Not a great day today – made lots of mistakes, and the day before weigh-in as well; that is not a good thing. Saw an old habit sneak back – I smacked it back down, but it is humbling to know that despite the weight loss I am from “cured” when it comes to my food intake. Work involved a couple of appointments before lunch followed by a long drive to Pikeville in the late afternoon. First problem was getting up early – had two bowls of Rice Krispies instead of the usual one; ok, not the end of the world. I had a long period between AM appointments and had a hungry kid with me, so we went to McD for an early lunch – still no big deal. One hamburger and small fries is only 13 points and unlike my fat days it totally fills me up. Problem was – it was too early and I did not know I would have time to fill in Pikeville – I had over an hour and saw a cute downtown diner. I am a junkie for downtown diners and this would provide me a late lunch – it’s around 3 here so despite the good menu I have a simple trip to the salad bar – problem: no idea the points on any of it. On the way home I stop by Aldi’s so I can get those Fit & Fitness Ice Cream Sandwiches. Problem: I eat one in the car (old habit!) and then I eat another one (old habit!). Now, they are 4 points each but with the other problems in the day the daily goal of 44 are out the window.

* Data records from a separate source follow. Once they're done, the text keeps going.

DFT results

At the DD-PBE0 on HSE06 geometries level, a N atom occupying an O lattice site adjacent to a C atom occupying an O lattice site in alpha-aluminium oxide (space group #167) (charge +2, spin 1/2, about C1 symmetry, nucleus: Al with 5 O at 1.84 to 1.99 Å and 1 C at 2.15 Å, 2.15 Å from the atom with the most spin) (remark: the isotropic part lacks core polarization) shows an isotropic ²⁷Al hyperfine coupling a of 31.1 MHz and an axial ²⁷Al hyperfine coupling b (A∥ = a + 2b) of 6.59 MHz.

According to r²SCAN on HSE06 geometries, interstitial N in wurtzite AlN (space group P63mc) (charge +2, spin 1/2, about C1 symmetry, nucleus: Al with 4 N at 1.86 to 1.90 Å, 4.46 Å from the atom with the most spin) (remark: the isotropic part lacks core polarization) has an isotropic ²⁷Al hyperfine coupling a of 6.56 MHz and an axial ²⁷Al hyperfine coupling b (A∥ = a + 2b) of 0.99 MHz.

{"compound": "monoclinic ZrTeS4", "space_group": "P2/m", "method": "r²SCAN+rVV10", "bulk modulus under hydrostatic loading [GPa]": 26.3}
{"compound": "hexagonal Y3Sc3IrTe2", "space_group": "P-62m", "method": "r2SCAN", "bulk modulus under hydrostatic loading [GPa]": 70.3}
{"compound": "orthorhombic Ti3Nb3Sn2", "space_group": "Pmm2", "method": "r2SCAN", "bulk modulus under hydrostatic loading [GPa]": 136}
{"compound": "rhombohedral CaSbO3", "space_group": "R3", "method": "r2SCAN", "bulk modulus under hydrostatic loading [GPa]": 103}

At home I have two 3 point sandwiches and fruit. That is nice and normal. THEN I go to the gym, knocking out 60 minutes on the treadmill and 30 on the elliptical (total calories burnt: around 1000), followed by a steam, guzzling over three bottles of water. Did the day even out; probably not, but my new priority is getting those ice cream sandwiches out of the house.  Tomorrow morning is weigh in – hoping for a pound or two, but after losing 11 total in the past two weeks I think this will be a “leveler” week.